Psychedelic Sunrise is the band’s first record on Van Zandt’s Wicked Cool label, a move that guarantees the LP proper distribution and backing. Sunrise runs the gamut from garage to glam, punk to acid, Townshend to Richards, Moon to Jagger, the MC5 and beyond—and it confirms that, after 30 years in the music business, the Chesterfield Kings are just now recording the best music of their lives.
“Greg and I, Paul (our guitar player), and Mike (our drummer), we all really like the same kind of music, which is why I think the last couple of records have worked out really well,” Babiuk explains. “When you get four guys thinking identically, you’re likely to come up with something that’s really hip and kind of cool. Unlike some bands who just get together and play music, we’re really invested in the culture of what we do. We know a lot about ’50s and ’60s rock and vintage television. I almost think you have to know a lot about music history in order to be a good musician. If your ideas come from things that are really strong and solid, it’ll reflect in your music. We don’t only like the kind of music we play, we study it.”

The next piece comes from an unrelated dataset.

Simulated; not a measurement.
{"formula": "TiO(SO4)", "space_group": "Pnma", "property": "Bader charges", "method": {"name": "r²SCAN, with Bader's analysis of the density", "program": "our DFT code", "known_error": "In our tests on over 100 crystals, our DFT code's and VASP's mean charges of an element differed by 0.01 e in the median, and by about 0.3 e at most, in perchlorates, where our DFT code's match a calculation with all the electrons."}, "notes": ["Sites are numbered by element in the order of the structure's list, and are given only where an element's atoms differ by 0.05 e or more.", "A Bader charge is not an oxidation state: in a salt it's usually smaller, and in an alloy it also counts how the atoms share the space.", "Our own script averages the atoms' charges, and gives any maximum of the density on a bond between two like atoms of a non-metal or metalloid to those atoms.", "The remaining notes are on the crystal's structure and ground state.", "A real form can lie above another if it is made at high pressure or temperature. DFT can also misrank two forms, as r²SCAN puts rutile above anatase, and hcp Co above bcc.", "The gap in r²SCAN is typically 20 to 30% too narrow, by our tests."], "caution": "The crystal's structure or ground state is in some doubt; see the notes after the results.", "structure": {"cell": {"a": 11.115, "b": 5.254, "c": 6.585}, "sites": [["Ti", "4c", 0.0563, 0.25, 0.1564], ["S", "4c", 0.3449, 0.25, 0.9768], ["O", "4a", 0, 0, 0], ["O", "4c", 0.2146, 0.25, 0.0205], ["O", "4c", 0.4081, 0.25, 0.1741], ["O", "8d", 0.1257, 0.5189, 0.3641]], "relaxed_in": "r²SCAN", "starting_structure": "a measured one from the Crystallography Open Database"}, "values": {"mean_charges_e": {"Ti": 2.42, "S": 4.18, "O": -1.32}, "charges_of_unlike_sites_e": {"O1": -1.0, "O2": -1.38, "O3": -1.38, "O4": -1.41}, "mean_basin_volumes_Å3": {"Ti": 7.0, "S": 3.4, "O": 15.8}}, "ground_state": {"method": "r²SCAN", "program": "our DFT code", "energy_above_hull_meV_per_atom": 6, "magnetic_order": "none"}, "notes_on_the_results": {"notes": ["The basins leave out 7% of the cell, where the density is under 0.001 electrons per bohr³.", "The remaining notes are on the crystal's structure and ground state.", "Its volume ends 6% larger than in the measured structure from which it began, which is beyond the usual error.", "The crystal lies 6 meV per atom above another structure of this formula, one from the Materials Project in space group C2/c."]}, "run_times": {"this_property": ["Our DFT code, r²SCAN single point with Bader charges (28 atoms, 108 k-points): 13 s on 16 vCPUs (AMD EPYC)."]}}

And so, what started out as nostalgia for a bygone era has grown into a full-blown revival. And what was once a passing gig for Andy Babiuk and Greg Prevost has evolved into their life’s work. There’s a renewed sense of optimism surrounding the band, its sound, and the possibility that garage rock as we know it shall not perish from the earth.
“When we first started out, finishing a record was a big deal,” Prevost confesses. “Being in a magazine was a big deal. But we’ve done that. You get to a point where you’ve done a lot of things and you go over to Europe and you’re a big star and eventually it’s like, ‘Who cares?’ In the past year, Steven has offered to put us on his label and we’ve released this new record and suddenly good things are happening again. It’s brought a whole new excitement to me and the band as a whole.”
“Things are different now,” Babiuk says. “These days I look forward to writing new songs and beginning that process again. The fact that people can actually get to hear what we’re doing and that we have the chance to tour isn’t only great, it’s fun again.”